◆ **Problem**
Print, in exact form, the lines below from the one containing "We ran r2SCAN+rVV10 on the (010)" through the one containing "First-principles data", and omit all others.
━━━ Listed entries ━━━
Computed values

CaPtIn5 (P4/mmm)
functional: PBEsol
remark: without LO-TO splitting
top zone-centre optical mode: 197 cm-1

WRu3Cu2 (P4/mmm), in the unit cell of WPt3Cu2
functional: HSE06
density of states N(E) averaged over approximately EF ± 0.2 eV: 1.137 states/eV per atom

Mg2Pd3Sb (P-3m1)
functional: PET-OMAD-S (machine-learned potential)
softest optical mode frequency at q = 0 (negative if unstable): 75.30 cm-1

Sn2Cu (I4/mcm)
functional: r2SCAN
formation enthalpy: 0.16 eV/atom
Simulation summary

Task: estimate the DFT-r2SCAN result for MgSnH₆ [P312, trigonal].
Answer: calculated smallest direct gap 1.514 eV

Q: What does DFT-HSE06 give for CaAgSb [Pnma, orthorhombic] ((001) in-plane biaxial strain of +1.5%, no out-of-plane cell relaxation)?
A: The calculated smallest direct gap is 0.840 eV, the median energy of the optical transitions is 3.314 eV, the energy relative to the unstrained cell is 3.891 meV/atom and the mean in-plane stress, positive in tension is 1.692 GPa.

Task: estimate the QSGW result for Xe (xenon) [Im-3m, cubic] (1.5 GPa).
Answer: calculated smallest direct gap 9.857 eV and median energy of the optical transitions 13.38 eV
Experiment gives Xe (solid, Fm-3m) at ambient pressure a band gap of 9.3 eV (55 K).

Task: estimate the DFT-r2SCAN result for RbPbRhF6 [F-43m] (at 2 GPa).
Answer: calculated smallest direct gap 2.518 eV

Q: What does DFT-HSE06 give for rock salt baria?
A: The calculated smallest direct gap is 3.329 eV and the hole mass (harmonic mean over directions) is 0.952 m_e.
In experiments on it, the smallest direct gap is 3.98 eV (NaCl type, single crystal, 2 K, direct gap at X point).

Task: estimate the r2SCAN+D3(BJ) result for C₄H₅N₃O₂ [P1, triclinic] (uniaxial strain ε = +3% along [100]).
Answer: calculated smallest direct gap 2.386 eV

Task: estimate the DFT-r2SCAN result for LiAgPb₂Te₂F₂ [P-4m2, tetragonal].
Answer: calculated smallest direct gap 1.557 eV

Task: estimate the PBE0 result for Cu₂HgTiS₄ [I-42m, tetragonal].
Answer: calculated smallest direct gap 2.178 eV

Task: estimate the DFT-r2SCAN result for Pb2CdSn2S5 [R-3m] (+0.5% biaxial strain in the (0001) plane).
Answer: calculated smallest direct gap 0.484 eV

Q: What does DFT-HSE06 give for AgGa2PSe2 [I-4m2] (+0.5% biaxial strain in the (001) plane)?
A: The calculated smallest direct gap is 1.285 eV, the energy relative to the unstrained cell is 0.295 meV/atom and the mean in-plane stress, positive in tension is 0.439 GPa.

Task: estimate the HSE06+D3(BJ) result for C8H7BrO2 [P-1] (+2% biaxial strain in the (001) plane, other dimensions held).
Answer: calculated smallest direct gap 3.474 eV

Task: estimate the HSE06+D3 result for C₆F₄I₂ [P2₁/c, monoclinic] (+2% equibiaxial strain in (001)).
Answer: calculated smallest direct gap 3.977 eV

Task: estimate the DFT-HSE06 result for Ge₆Se₅Te [C2/m, monoclinic] (uniaxial strain ε = +1% along [010]).
Answer: calculated smallest direct gap 0.332 eV

Task: estimate the r2SCAN+D3(BJ) result for AlSH [P1].
Answer: calculated smallest direct gap 3.042 eV

Q: What does vdW-DF3-opt1 give for CaInI₃ [Cmcm, orthorhombic]?
A: The calculated smallest direct gap is 2.846 eV.

Q: What does DFT-HSE06 give for Cd2Be3O5 [I-4m2]?
A: The calculated smallest direct gap is 2.822 eV.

Computed values

We ran r²SCAN on the (101) orthorhombic Pd2PtBi surface (Pmma) and found that its γ_surf is 1.02 J m⁻².

When the (111) orthorhombic HfCrSi surface (Pnma) is calculated with r²SCAN, the γ_surf is 2.29 J m⁻².

We ran r2SCAN+rVV10 on the (01-15) Mg2Ni3Si Laves phase surface (spin polarization neglected) and found that its γ_surf is 2.12 J m⁻².

We ran r²SCAN on the (010) orthorhombic Na3AlAs2 surface (Ibam) and found that its γ_surf is 0.34 J m⁻².

We ran r²SCAN on the (11-21) hexagonal Zr2Fe3Ge surface (P63/mmc) and found that its γ_surf is 2.24 J m⁻².

We ran r2SCAN+rVV10 on the (010) orthorhombic Sb2TeS5 surface (Cmcm) (remark: perhaps lowered by a distortion) and found that its γ_surf is 0.14 J m⁻².

We ran r²SCAN on the (130) orthorhombic RbYZnTe3 surface (Cmcm) (remark: perhaps lowered by a distortion) and found that its γ_surf is 0.27 J m⁻².

When the (22-1) monoclinic Nb2Ir2GeSi surface (P21/c) is calculated with r²SCAN, the γ_surf is 2.16 J m⁻².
First-principles data

When the recoil ejection of As from the surface of pristine GaAs(110) (kick 25° from the outward normal at a random open azimuth to the As atom, which has 3 As-Ga bonds to the surface and is outermost, 1.35 nm² cell at 0 K, one trajectory after a recoil of 9.215 eV) is calculated with r2SCAN molecular dynamics, the magnetic moment within the As's atomic spheres (at 12.41 fs) is 0.00 μB, the magnetic moment within the As's atomic spheres (at 24.53 fs) is 0.00 μB, the magnetic moment within the As's atomic spheres (at 38.1 fs) is 0.25 μB, the magnetic moment within the As's atomic spheres (at 56 fs) is 0.82 μB, the magnetic moment within the As's atomic spheres (at 75.51 fs) is 0.91 μB and the magnetic moment within the As's atomic spheres (at 96.64 fs) is 1.00 μB.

We ran DFT-HSE06 on Al4Fe7In (P-3m1) and found that its DOS within ~0.4 eV of EF is 0.315 states/eV per atom, its spin polarisation of the electronic states near the Fermi level is -41.09 % and its max. atomic spin moment ms is 3.036 μB.

We ran rev-vdW-DF2 on AlInS3 (R3m) (on the lattice of AlInSe3) (remark: doubtful: two programs disagree under rev-vdW-DF2) and found that its calculated band-gap energy is 1.21 eV.

When Cu2Co3In3 (P-62m) is calculated with DFT-r2SCAN, the magnetization M is 0.59 Bohr magnetons per atom.

We ran DFT-r2SCAN on CaSe2 (C2/c) and found that its calculated band-gap energy is 0.64 eV.

We ran PET-MAD-S 1.6+D3(BJ) (machine-learned potential) on S5Se3Sn2Zr2 (P3m1) (under 4 GPa) and found that its mean atomic volume is 21.8 Å³ per atom.

When NbS5Te3W3 (P3m1) is calculated with DFT-r2SCAN (remark: doubtful: it includes the strain energy of another functional's geometry), the formation enthalpy is -0.59 eV per atom.

We ran PET-MAD-S 1.6 (machine-learned potential) on Nb2PtW (Amm2) and found that its lowest optical phonon frequency at Γ (imaginary shown as negative) is -67.11 1/cm.

When Mg5SnSe4Te2 (Pmm2) is calculated with DFT-PBEsol, the formation enthalpy is -0.75 eV per atom.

Simulation summary

Within PBEsol, B at the Σ13 (431)[-111] symmetric tilt grain boundary in bcc Mo (one solute atom per 1.01 nm²) (remark: the same calculation in r2SCAN missed its lab check) is found to have a segregation energy from an interstitial site in bulk Mo (negative if bound) (most stable site) of -2.59 eV.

SnBiSbTe₄ (No. 10) | r2SCAN+rVV10 | orientationally averaged effective hole mass (harmonic average): 0.132 m_e
NiCuAl₃(112̄0) surface (No. 160), film 8.3 angstroms in thickness | DFT-PBEsol | work function: 4.31 eV
Ta₄Pt (No. 2) | DFT-r2SCAN | electronic DOS in a window of about ±0.4 eV centered on the Fermi energy: 0.721 states/eV per atom | G_VRH: 79.52 GPa | E_VRH: 213.5 GPa | Poisson's ratio νH in the Hill approximation: 0.343 | polycrystalline longitudinal elastic wave velocity vl: 4.348 km s⁻¹ | transverse elastic wave velocity in the polycrystal: 2.128 km s⁻¹
RhPt₃(111) surface (No. 221), film 4.5 angstroms in thickness | v2-sregTM | work function: 5.59 eV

DFT results

Task: estimate the r²SCAN+D3(BJ) result for ZnHgCdMgTe₄ (Pm).
Answer: m_h* (harmonic average over directions) 0.231 m₀ and excess enthalpy over a mechanical mixture of Pmm2 MgCd₂ZnTe₄ and Pmm2 MgHg₂ZnTe₄ 0.438 meV/atom

Q: What does DFT-PBEsol give for chalcopyrite CdSiAs₂ (I4̄2d)?
A: The volume per atom is 23.7 Å³/atom.

Q: What does DFT-PBEsol give for VTaHfC₂ (C2) (remark: doubtful: it relaxed to a cell whose proportions differ from the given one's by over 8%)?
A: The electronic DOS in a window of about ±0.4 eV centered on the Fermi energy is 0.362 states/eV per atom, the highest Γ-point phonon frequency of the simulation cell is 829.2 1/cm and the excess enthalpy over a mechanical mixture of Immm HfV₂C₂ and Immm HfTa₂C₂ is 38.31 meV/atom.

Task: estimate the DFT-HSE06 result for BaSe₂ (C2/c).
Answer: calculated minimum direct energy gap 1.752 eV

Task: estimate the DFT-PBEsol result for HfAu4Al (Cmmm).
Answer: electronic DOS in a window of about ±0.2 eV centered on the Fermi energy 0.151 states/eV per atom, G_Hill 49.40 GPa, isotropic Young's modulus in the Voigt–Reuss–Hill (VRH) scheme 135.0 GPa, free-carrier plasma energy averaged over all directions 4.188 eV, direction-averaged ρλ 27.49 10⁻¹⁶ Ω m² and Voigt-Reuss-Hill Poisson ratio ν_VRH 0.367

Task: estimate the DFT-r2SCAN result for Ru₄GeSi (P4/mmm) (remark: without LO-TO splitting).
Answer: highest optical phonon frequency at Γ 396 1/cm

Task: estimate the DFT-r2SCAN result for Pd₈CuCo (Cmmm) (at 3 GPa).
Answer: magnetic moment 0.46 μB per atom

Task: estimate the DFT-r2SCAN result for TiHfGe₂O₈ (Pmmm).
Answer: E_form -2.61 eV atom⁻¹

Task: estimate the DFT-HSE06 result for Li₂KF₃ (Immm).
Answer: E_form -2.96 eV atom⁻¹

Task: estimate the r²SCAN+D3(BJ) result for PtTiS₂Se₂ (P3̄m1) (at 4.5 GPa).
Answer: lowest zone-center optical phonon frequency (negative if imaginary) 50.61 1/cm

Q: What does vdW-DF-C09 give for PbZnAsSb (Cc)?
A: The volume per atom is 29.7 Å³/atom.

Task: estimate the DFT (LDA) result for zinc blende BeSe (F4̄3m) (remark: without LO-TO splitting).
Answer: highest optical phonon frequency at Γ 522 1/cm
As measured, BeSe (F-43m) has a highest zone-centre phonon of 501 cm⁻¹ (film, Raman scattering).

Calculated properties

rVV10 run on Ruddlesden–Popper Ti2Sr3O7 finished: volume = 13.3 Å³ per atom; vs expt.: volume = 12.92 Å³/atom (diffraction)
vdW-DF-cx run on L21 MnFe2Si finished: volume = 10.6 Å³ per atom; vs expt.: volume = 10.92 Å³/atom (diffraction)
r2SCAN meta-GGA run on corundum-type Cr2O3 finished: volume = 9.6 Å³ per atom; vs expt.: volume = 9.64 Å³/atom (diffraction)
PBE0 run on SiB6 [Pm-3m] finished: volume = 9.9 Å³ per atom; vs expt.: volume = 10.06 Å³/atom (diffraction)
DFT results

| compound | symmetry | functional | remark | energy of formation [eV/atom] | experiment |
|---|---|---|---|---|---|
| InAl$_{3}$N$_{3}$As | Pm | optB88-vdW | doubtful: it includes the strain energy of another functional's geometry | -0.90 | - |
| MoSi | Pm$\bar{3}$m | DFT (r2SCAN) | - | -0.04 | - |
| HfZn$_{7}$ | Fm$\bar{3}$m | PET-OMat-S (machine-learned potential) | - | -0.01 | - |
| MgCd$_{2}$Hg$_{2}$Se$_{5}$ | I$\bar{4}$m2 | optB86b-vdW | - | -0.52 | - |
| MgGa2SiN4 | Pmm2 | DFT (LDA) | - | -1.01 | - |
| InGaAsP | I2$_{1}$2$_{1}$2$_{1}$ | r2SCAN+D3(BJ) | doubtful: it includes the strain energy of another functional's geometry | -0.41 | - |
| RuAl7 | Cmmm | PET-MAD-S 1.6 (machine-learned potential) | - | -0.21 | - |
| Cs$_{2}$RuBrCl$_{5}$ | I4mm | DFT (LDA) | doubtful: it includes the strain energy of another functional's geometry | -1.41 | - |
| Hg3CdSSe3 | R3m | MS1 | doubtful: it includes the strain energy of another functional's geometry | -0.11 | - |
| Hf$_{6}$N$_{2}$O | P$\bar{3}$1m | rMS-RPBEl | - | -1.32 | - |
| Zr$_{6}$Ti$_{4}$CuAg | I4/mmm | hybrid DFT (HSE06) | - | 0.03 | - |
| ScSH | P$\bar{6}$m2 | DFT (PBEsol) | - | -1.52 | - |
| In$_{2}$GaAlSb$_{4}$ | Pm | PET-OMat-S (machine-learned potential) | - | -0.11 | - |
| Zn2In3GaO8 | R-3m | DFT (r2SCAN) | - | -1.79 | - |
| BaMg$_{2}$S$_{3}$ | Immm | DFT (r2SCAN) | - | -1.92 | - |
| Hf$_{2}$ZrCuN | P4/mmm | PET-OMat-S (machine-learned potential) | - | -0.73 | - |
| Sn$_{2}$SSe$_{2}$Te | P3m1 | LAK | doubtful: it includes the strain energy of another functional's geometry | -0.24 | - |
| AgSO$_{4}$ | P$\bar{1}$ | MACE-MPA-0 (machine-learned potential) | - | -1.09 | - |
| Au3Ag3Al2 | P-62m | PET-OMAD-S (machine-learned potential) | - | -0.22 | - |
| Mg$_{2}$AsN$_{3}$ | Cmc2$_{1}$ | DFT (PBEsol) | - | -0.57 | - |
| Sr$_{3}$Ga$_{2}$S$_{6}$ | I4/mmm | SCAN+rVV10 | - | -1.61 | - |
| TaTiSi$_{2}$C$_{4}$ | P3m1 | SG4 | - | -0.04 | - |
| Mn$_{3}$N | P$\bar{6}$m2 | DFT (PBEsol) | - | -0.40 | Mn3N (phase not stated): formation enthalpy -31.2 kcal/mol, or -0.338 eV/atom (298 K) |
| CaB$_{2}$SiS$_{6}$ | P1 | MACE-MPA-0 (machine-learned potential) | - | -0.77 | - |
SnNaP (space group No. 160) by PBEsol+D3 -> average volume per atom 24.8 Å3/atom
FrLuS2 (space group P63/mmc) by PET-MAD-S 1.6 (machine-learned potential) -> average volume per atom 28.7 Å3/atom
Cd3WN4 (space group I-42m) by DFT-PBEsol -> average volume per atom 15.0 Å3/atom
NaBiTi2O6 (space group Imm2) by DFT-HSE06 (remark: doubtful: this method may have relaxed the cell to another structure than the given one) -> average volume per atom 12.0 Å3/atom
H3OCl (space group No. 160) by HSE06+D3 (remark: doubtful: two programs disagree under rVV10) -> average volume per atom 11.6 Å3/atom
Ru6WNbSi4 (space group No. 139), uniaxial [001] strain of +0.5% by DFT-PBEsol -> average volume per atom 13.2 Å3/atom
TaBi2NaO6 (space group No. 146), +1.5% (10-10) biaxial strain by DFT-r2SCAN -> average volume per atom 14.6 Å3/atom
Al4Ga3ZnCa2 (space group No. 115) by PET-OMAD-S (machine-learned potential) -> average volume per atom 19.4 Å3/atom
VCrB (space group Ima2) by optB88-vdW -> average volume per atom 9.9 Å3/atom
TiTe3 (space group No. 11), at a pressure of 4 GPa by r2SCAN+D3(BJ) -> average volume per atom 24.9 Å3/atom
Zn2SSe (space group No. 156), -0.5% (0001) biaxial strain by Stillinger-Weber (force field) -> average volume per atom 21.3 Å3/atom
Ag2Pb2BrCl5 (space group Cm) by DFT-PBEsol -> average volume per atom 32.1 Å3/atom
SnPb3Se4 (space group No. 12) by DFT-r2SCAN -> average volume per atom 28.9 Å3/atom
Al3W3NbTa2Ti3 (space group No. 44) by DFT-PBEsol -> average volume per atom 16.1 Å3/atom
InTi3Si2 (space group No. 123) by PET-OMAD-S (machine-learned potential) -> average volume per atom 15.5 Å3/atom
B2AsN (space group No. 115), +1% (001) biaxial strain by rev-vdW-DF2 -> average volume per atom 9.8 Å3/atom
Ca2CN2F2 (space group No. 164) by revTPSS -> average volume per atom 14.4 Å3/atom
Rh2Nb (space group No. 194) by DFT-PBEsol -> average volume per atom 14.9 Å3/atom
GaAl2Zn6V3 (space group No. 12), at a pressure of 6 GPa by DFT-PBEsol -> average volume per atom 13.0 Å3/atom
CuS (space group No. 186), +1.2% (0001) biaxial strain by DFT-r2SCAN -> average volume per atom 17.4 Å3/atom; vs measured: unstrained CuS (P63/mmc): volume = 16.82 Å³/atom (55 K, diffraction)
TaTiC2 (space group No. 164) by DFT-r2SCAN -> average volume per atom 10.7 Å3/atom
CrYF6 (space group No. 148) by DFT-r2SCAN -> average volume per atom 16.9 Å3/atom
Si2CGe (space group No. 156), +1.6% (0001) biaxial strain by DFT-r2SCAN -> average volume per atom 15.6 Å3/atom
Al2NP (space group No. 156), -0.5% (0001) biaxial strain by PET-OMAD-S (machine-learned potential) -> average volume per atom 14.8 Å3/atom
InTiSeS (space group No. 160) by BEEF-vdW -> average volume per atom 22.9 Å3/atom
Ag2LiSi (space group No. 225) by WC -> average volume per atom 14.9 Å3/atom
TlLi2SbO4 (space group No. 121) by HISS+SOC -> average volume per atom 14.3 Å3/atom
Rb2K2CsF5 (space group No. 12), uniaxial [001] strain of -1% by r2SCAN+D3(BJ)-ATM -> average volume per atom 21.5 Å3/atom
Al3Pd2La (space group No. 191) by DFT-HSE06 -> average volume per atom 18.6 Å3/atom; vs measured: volume = 18.51 Å³/atom (diffraction)
Mn6Bi3SeS2 (space group C2/m) by DFT-HSE06 -> average volume per atom 22.0 Å3/atom
GaAlAg2Se2Te2 (space group No. 5) by DFT-HSE06 -> average volume per atom 27.9 Å3/atom
chalcopyrite InCuTe2, -0.5% (110) biaxial strain by DFT-HSE06 -> average volume per atom 30.4 Å3/atom; vs measured: unstrained InCuTe2 (I-42d): volume = 29.33 Å³/atom (diffraction)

| Crystal | Symmetry | Theory | Result |
|---|---|---|---|
| InZn2Au2 | P4/mbm | r²SCAN | electron occupation of the 5d subshell per gold atom 9.7; occupied Au 5d band center relative to the Fermi level -5.12 eV; electron occupation of the 3d subshell per zinc atom 10; occupied Zn 3d band center relative to the Fermi level -7.82 eV; electron occupation of the 5s subshell per indium atom 1.4; occupied In 5s band center relative to the Fermi level -5.31 eV |
| Mg8AgIn2 | P4/mmm | r²SCAN | average volume per atom 22.4 A^3/atom |
| LiMn3Se2S4 | P-3m1 | HSE | calculated band gap in one spin channel 1.44 eV |
| Cu10Si3 | P63/m | r²SCAN | unscreened Drude plasma energy 6.07 eV; lowest plasmon energy 15.89 eV; plasmonic quality factor −ε_1/ε_2 at 633 nm 0.20; solar absorptivity of the opaque material 35 %; luminous transmittance of a 10 nm thick film 22 %; spectral extent of optical hyperbolicity 0.00 eV |
| Sc4Mg3In2 | P-3m1 | r²SCAN | real part ε_1 of the complex permittivity for 633 nm light -5.6; imaginary part of the dielectric function at 633 nm 17 |
| MnCd2MgTe4 | Pmm2 | r2SCAN+SOC | magnetic anisotropy constant K 0.029 MJ/m³; magnetocrystalline energy 0.048 meV per magnetic atom |
| RuSmAsO | P4/nmm | r²SCAN | unscreened Drude plasma energy 2.74 eV; smallest eigenvalue of the unscreened plasma frequency tensor 0.36 eV; lowest plasmon energy 16.46 eV; solar absorptivity of the opaque material 61 %; luminous transmittance of a 10 nm thick film 26 %; spectral extent of optical hyperbolicity 0.32 eV |
| NaIn2PaBr8 | P2/m | r2SCAN+rVV10 | mean Na Bader volume 10.2 Å³; mean In Bader volume 30.6 Å³; mean Pa Bader volume 19.1 Å³; mean Br Bader volume 41.5 Å³ |
| NH4HCO3 | Pccn | r2SCAN+rVV10 | bulk/shear modulus ratio 3.37; longitudinal sound velocity v_L 4.59 km/s; transverse speed of sound 2.12 km/s; average sound velocity 2.38 km/s; Θ_D 355 K; minimum lattice thermal conductivity 1.2 W/m-K |
| Ti2RhIr | Cmmm | r²SCAN | colour parameter L* 77; a* (CIELAB colour) 3; CIE 1976 b* coordinate 0.00; CIELAB chroma C* 3 |
| BiCu3Pd4 | P4/mmm | r²SCAN | ΔE_f -0.14 eV atom⁻¹ |
| Sc2PdGa2 | P4/mbm | r²SCAN | imaginary part of the interband dielectric function at 0.5 eV 28; imaginary part of the interband dielectric function at 0.75 eV 43; imaginary part of the interband dielectric function at 1 eV 40; imaginary part of the interband dielectric function at 1.25 eV 22; imaginary part of the interband dielectric function at 1.5 eV 18; imaginary part of the interband dielectric function at 2 eV 20 |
━━━
◆ **Answer space**
We ran r2SCAN+rVV10 on the (010) orthorhombic Sb2TeS5 surface (Cmcm) (remark: perhaps lowered by a distortion) and found that its γ_surf is 0.14 J m⁻².

We ran r²SCAN on the (130) orthorhombic RbYZnTe3 surface (Cmcm) (remark: perhaps lowered by a distortion) and found that its γ_surf is 0.27 J m⁻².

When the (22-1) monoclinic Nb2Ir2GeSi surface (P21/c) is calculated with r²SCAN, the γ_surf is 2.16 J m⁻².
First-principles data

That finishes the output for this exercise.